It seems to me that most of our approaches to productivity tend to orient our focus at the wrong level. We end up focusing on the runway level — next actions — and the 10,000 foot level — projects. This makes it hard to prioritize across areas of your life.
For example, if you come into work in the morning and say to yourself “what projects to I have going on?,” you might make some good progress that day. However, your thinking is necessarily narrow — it is focused on what projects already exist, and the focus is to get that loop closed when there might be broader things that are more deserving of your attention that day. Further, these broader things may not be anything captured on another existing list, like a next action list, because in a very real sense it is actually impossible to make any next action list “complete” (perhaps more on that later).

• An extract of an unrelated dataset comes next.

cell's size", "in_the_first_supercell_at_one_k_point_eV": 0.13, "in_96_atoms_with_four_k_points_eV": 0.11}, "charge_before": -1, "captures": "electron", "zero_phonon_line_eV": 1.04, "relaxation_energy_eV": 0.13, "mean_phonon_energy_meV": 32, "huang_rhys_factor": 4.1, "classical_barrier_to_nonradiative_capture_eV": 1.57, "emission_peak_if_radiative_eV": 0.91, "emission_width_at_300_K_eV": 0.21}}}, "DD-RSH-CAM": {"method": {"name": "DD-RSH-CAM supercell at one k-point, with the atoms relaxed from where r²SCAN left them after a search in PBEsol, and corrected for its size, with r²SCAN's changes of energy in a larger supercell of 96 atoms at four k-points", "program": "Our DFT code, after the semilocal runs in VASP 6.6.1, with our own scripts for the search, the relaxations and the size correction", "known_error": "As it's run here, against 31 measured levels of 4d and 5d metals on a site (21 in Si or Ge), this method was 0.17 eV off on average, or 13% of the gap (32% at worst), and mostly too high, where guessing mid-gap is 25% off. Any that it didn't find in the gap (6) count as at its edge. That passed our mark. It gave no value for 2 more. The tests of the method as it's run here weren't blind: the calculation, and our rules for which values count, were refined after results on those cases had been seen, though nothing was fitted to them."}, "values": {"host_band_gap_eV": 2.03, "stable_charges": [1, 0, -1, -2], "transition_levels": [{"charges": "+1/0", "above_valence_band_eV": 0.09, "below_conduction_band_eV": 1.94}, {"charges": "0/-1", "above_valence_band_eV": 0.52, "below_conduction_band_eV": 1.52}, {"charges": "-1/-2", "above_valence_band_eV": 0.87, "below_conduction_band_eV": 1.17}], "capture_of_a_carrier": {"check_of_the_relaxation_energy": {"method": "r²SCAN in VASP, on its own structures, corrected for each cell's size", "in_the_first_supercell_at_one_k_point_eV": 0.13, "in_96_atoms_with_four_k_points_eV": 0.11}, "charge_before": -1, "captures": "electron", "zero_phonon_line_eV": 1.17, "relaxation_energy_eV": 0.14, "mean_phonon_energy_meV": 32, "huang_rhys_factor": 4.3, "classical_barrier_to_nonradiative_capture_eV": 1.97, "emission_peak_if_radiative_eV": 1.03, "emission_width_at_300_K_eV": 0.21}}}}, "agreement": "The functionals r²SCAN, HSE06 and DD-RSH-CAM agree that this defect can turn negative (an acceptor level), but not on whether it can also turn positive (a donor level): in r²SCAN it is stable at a charge of 0, −1 and −2; in HSE06 and DD-RSH-CAM at +1, 0, −1 and −2. A level counts here however deep it is, and needn't dope the crystal. In r²SCAN a state at a disputed charge isn't counted, so that difference may not be real. Further charges may be stable in r²SCAN. Of the levels that can be compared, (0/−1) differs most: r²SCAN, HSE06 and DD-RSH-CAM put it 18%, 24% and 26% of the way up their gaps, and differ by 8% of the gap. These results aren't independent: the hybrids start from r²SCAN's structures and spins, or from each other's, and try no other charge, and r²SCAN takes HSE06's band edges.", "formation_energy_from_the_elements_in_mid_gap": {"about": "The guest comes from its element at 0 K, and any atom that it replaces returns to its own, so no compound limits their chemical potentials. The Fermi level is in the middle of HSE06's gap, and each method has its own lowest charge there. The elements have r²SCAN's structures and magnetic orders in each method, but for weak moments and moves worth under 0.05 eV, and any change that r²SCAN found in a larger supercell is added in each. Unless it's noted otherwise, the r²SCAN and rev-vdW-DF2 values are VASP's, shifted by our DFT code's difference from it on single points in r²SCAN. The HSE06 value comes from the same code and supercells as its levels, with no dispersion forces. The rev-vdW-DF2 value comes from single points in VASP on r²SCAN's structures and spins, at each charge within 0.5 eV of the lowest in r²SCAN. HSE06's and rev-vdW-DF2's formation energies haven't been checked against measurements. The charge in mid-gap is −2 in r²SCAN, −2 in HSE06, −1 in rev-vdW-DF2.", "r²SCAN": {"program": "VASP, shifted towards our DFT code", "charge": -2, "energy_eV": 2.33}, "HSE06": {"program": "our DFT code", "charge": -2, "energy_eV": 2.35, "by_charge_with_fermi_level_at_valence_band_top_eV": {"+1": 2.93, "0": 2.94, "−1": 3.4, "−2": 4.2}}, "rev-vdW-DF2": {"program": "VASP, shifted towards our DFT code", "charge": -1, "energy_eV": 2.16}, "agreement": {"on_the_sign": "they agree", "spread_eV": 0.19, "spread_as_percent_of_the_mean_size": 8}}, "explaining_quantities": {"about": "These are for the first supercell, and the charges that came out stable, except those whose energy is only an estimate. Each functional relaxes from the last one's structure, and stops once it's predicted to gain under 8 meV more, so distances may be a few hundredths of an Å off its own minimum, or still the last one's. One k-point can split bonds that should be equal, by as much as 6% for a soft centre in a narrow gap, and so a splitting of that size doesn't show a real distortion. A guest's move off its site may be false too. Of 364 states in cubic crystals that ended on their sites in r²SCAN in two other supercells, one with four k-points, 33 lie over 0.1 Å off in a cell like this one, and three by 0.3 to 0.9 Å. Orbitals are Kohn–Sham ones at the supercell's one k-point, which misses the band edges, and count from that functional's own valence-band top with no correction for the cell's charge, so they aren't transition levels. The nearest atoms needn't all be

So how do you identify those broader things? I think by going to the 20,000 foot level, which is areas of responsibility. So instead of saying to yourself “what projects do I have on my plate” or “what actions do I have on my plate,” you instead say “what are my main responsibilities? Now, what are the most important things I can do today to advance the responsibilities that most need to be advanced at this time?”
In this way, you aren’t relying on any lists to ultimately show you what to do. Rather, you are relying on reflection. You might refer to your lists to make sure you are considering everything, but by putting the focus on reflecting on “what do I need to do now,” you allow new ideas to arise that are more in tune with current priorities. That is, you can adapt better, focusing on what is important now rather than on what was important two weeks ago, but you couldn’t do then so you put it on a list.
This is how I operated in college, without the assistance of any planning system (or even calendar–ironic, I know!). Every few days, I would simply say to myself “what is coming up in each of my classes?” Then I would identify what was most important, and get it done. The advantage there was that I had a pre-existing syllabus for each class; in the world of ordinary life, you are having to create much of your “syllabus” for your life as you go.
The irony is that, when a planning system inclines you to think mostly from the 10,000 foot level and runway, it can lead to lack of focus because there is simply so much to consider, with the result that you are worse off than not having any planning system at all.
But used right, a productivity system puts you way ahead. If, instead of using it to substitute for thinking (that is, instead of simply saying “what’s on my project lists and action lists; OK, I think I’ll do this), you use it as a support to keep some of the heavy lifting of remembering important ongoing things off your mind, it can be helpful. Then, what you do is operate from a stance of reflection at the 20,000 foot level of responsibilities, and refer to the lists to help fill out your options on what each area might needs, rather than relying on the lists as an exhaustive catalog of all your options.